I drive from Capitol Hill to Dupont Circle and back again every day. The traffic is grueling, made worse by all the people trying to stop to let someone out, to pick someone up […] Bike lanes make things safer and smoother. But not all bicyclists obey traffic laws […] don’t run a red light […]
But here’s what happened […] when I broke a traffic rule (a lesser one, in my opinion):
Late to pick up my son, I noticed a fellow parent about to vacate a spot, so I pulled over to wait for him to leave. I pulled over — into a bike lane — so I wouldn’t block traffic on Q Street NW.
One cyclist waited behind me. When it was finally time for me to pull into the spot, she came around to my window and told me that there’s a law prohibiting obstruction of the bike lane. […] She suggested I should have circled the block rather than create what was, in her view, a safety hazard.
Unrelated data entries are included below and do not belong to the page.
Q: What does evGW@r²SCAN give for Ag2BrI [P42cm, #101]?
A: The calculated band-gap energy is 3.9 eV.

{"compound": "rhombohedral Sb2S3", "space_group": "R-3m", "method": "PET-OMat-S+D3(BJ) (machine-learned potential)", "volume [Å³ per atom]": 24, "measured": "Sb2S3 (Pnma): volume = 24.33 Å³/atom (225 K, diffraction)"}
{"compound": "trigonal Al2NP", "space_group": "P-3m1", "method": "r²SCAN+rVV10", "formation energy [eV per atom]": -0.3}
{"compound": "erniggliite (Tl2As2SnS6)", "system": "+2.4% (0001) biaxial strain", "method": "PBEsol", "computed band gap [eV]": 0.7, "measured": "unstrained Tl2As2SnS6 (P-3): band gap = 1.68 eV (powder, diffuse reflectance)"}
{"compound": "tetragonal RuPt2Ni intermetallic", "space_group": "P4/mmm", "system": "uniaxial [110] strain of -1.2%", "method": "PET-OMAD-S (machine-learned potential)", "energy relative to the unstrained cell [meV/atom]": 2.408, "uniaxial stress, positive in tension [GPa]": -4.902}
{"compound": "monoclinic strontium calcium magnesium antimonide (SrCaMg4Sb4)", "space_group": "P2/m", "method": "PBEsol+U", "volume [Å³ per atom]": 29}
{"compound": "vacancy-ordered double perovskite Cs2SnCl6", "method": "PBEsol+D3(BJ)", "remark": "doubtful", "hole mass (harmonic mean over directions) [m_e]": 1.681}
{"compound": "orthorhombic niobium silicide (NbSi)", "space_group": "Cmmm", "method": "PBEsol", "density of states within about 0.2 eV of the Fermi level [states/eV per atom]": 0.517, "mean Fermi velocity [10⁵ m/s]": 7.211}
{"compound": "trigonal lead hafnium zirconium oxide (Pb3HfZr2O9)", "space_group": "P3m1", "system": "-1.5% (0001) biaxial strain", "method": "PBEsol", "remark": "without LO-TO splitting", "highest zone-center phonon [cm⁻¹]": 806}
{"compound": "orthorhombic sodium lanthanum zirconium oxide (NaLaZr2O6)", "space_group": "Pmma", "system": "Pmma site ordering, fraction of unlike pairs = 67%", "method": "LAK", "remark": "doubtful", "electron effective mass [electron masses]": 0.77}
{"compound": "tetragonal hafnium zirconium oxide (HfZrO4)", "space_group": "P-4m2", "system": "+1.12% shear, axes [110] and [001]", "method": "GLLB-SC", "electron effective mass [electron masses]": 1.14}
{"compound": "cubic SrZrPt4 intermetallic", "space_group": "F-43m", "system": "-0.75% (110) biaxial strain", "method": "PBEsol", "volume [Å³ per atom]": 18}
{"compound": "hexagonal hafnium molybdenum nitride (HfMoN2)", "space_group": "P-6m2", "system": "-1% (0001) biaxial strain", "method": "PBE", "density of states within about 0.2 eV of the Fermi level [states/eV per atom]": 0.617, "energy relative to the unstrained cell [meV/atom]": 3.366, "mean in-plane stress, positive in tension [GPa]": -4.901}
{"compound": "trigonal Cd2HgSeTe2", "space_group": "P3m1", "system": "+0.75% (0001) biaxial strain", "method": "PBEsol", "energy relative to the unstrained cell [meV/atom]": 0.718, "mean in-plane stress, positive in tension [GPa]": 0.524}
{"compound": "rhombohedral cobalt telluride (Co2Te3)", "space_group": "R-3", "method": "LDA", "remark": "doubtful", "volume [Å³ per atom]": 19}
{"compound": "cubic Ga2Pb intermetallic", "space_group": "Fd-3m", "method": "PBE", "volume [Å³ per atom]": 24}
{"compound": "L10 CuNi", "method": "PBE", "remark": "doubtful", "density of states within about 0.2 eV of the Fermi level [states/eV per atom]": 1.213}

| Formula | Space group | System | Functional | Surface energy σ [J/m²] |
|---|---|---|---|---|
| Pt2Mo | Immm | (015) surface plane | r2SCAN | 2.54 |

Calculated properties

| Formula | System | Method | Remark | Result |
|---|---|---|---|---|
| α-cristobalite SiO<sub>2</sub>(101) with an F coverage of 4.9 nm⁻² | etch step (*O)3SiF + CF3(g) → (*O)2SiF• + *OCF3 (CF3• breaking the Si-O back bond, from the O side), 1.63 nm² slab cell | RPBE//r²SCAN+rVV10 | not checked against measurements | adsorption energy E<sub>ads</sub> prior to reaction, with negative values for exothermic adsorption 0.17 eV; reaction energy from the separated reactants to the product, at the best site found 2.22 eV |
| H-terminated Si(110) (one H per surface Si atom) | etch step (*Si)(*SiH)2SiBr + HF(g) → (*Si)(*SiH)SiBrF + *SiH2 (HF breaking the Si-Si chain bond), A<sub>cell</sub> = 1.25 nm² | HSE06-D3(BJ)//r²SCAN+rVV10 with a ωB97M-V cluster correction | not checked against measurements | adsorption energy ΔE<sub>ads</sub> of the unreacted species (more negative = more strongly bound) -0.21 eV; ΔE<sub>rxn</sub> from isolated reactants to product 0.28 eV |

I told her that’s not the way the world works. But what I meant was, that’s not the way cities work. She was persistent but respectful and calm.

I, on the other hand, handled it very badly. On the defensive the entire time, I failed to apologize, which is the first thing I should have done […]
I applaud the education efforts of cyclists, particularly this woman’s calm in the face of my really, really obvious frustration. […]
But not every violation is a hazard. […] Better to focus on the violators who are making the roads more dangerous. (I’d start with the cyclists, but that’s just me.) And once we’ve gotten actual dangers under control, we can turn to everyone else.
[I blocked a bike lane. So what? sur WashingtonPost.com]

Je n’ai rarement vu une si belle démonstration d’égocentrisme. Ce qui est rassurant c’est de voir que le problème est bien global, et qu’une partie des automobilistes français est aussi stupide qu’une partie des conducteurs américains.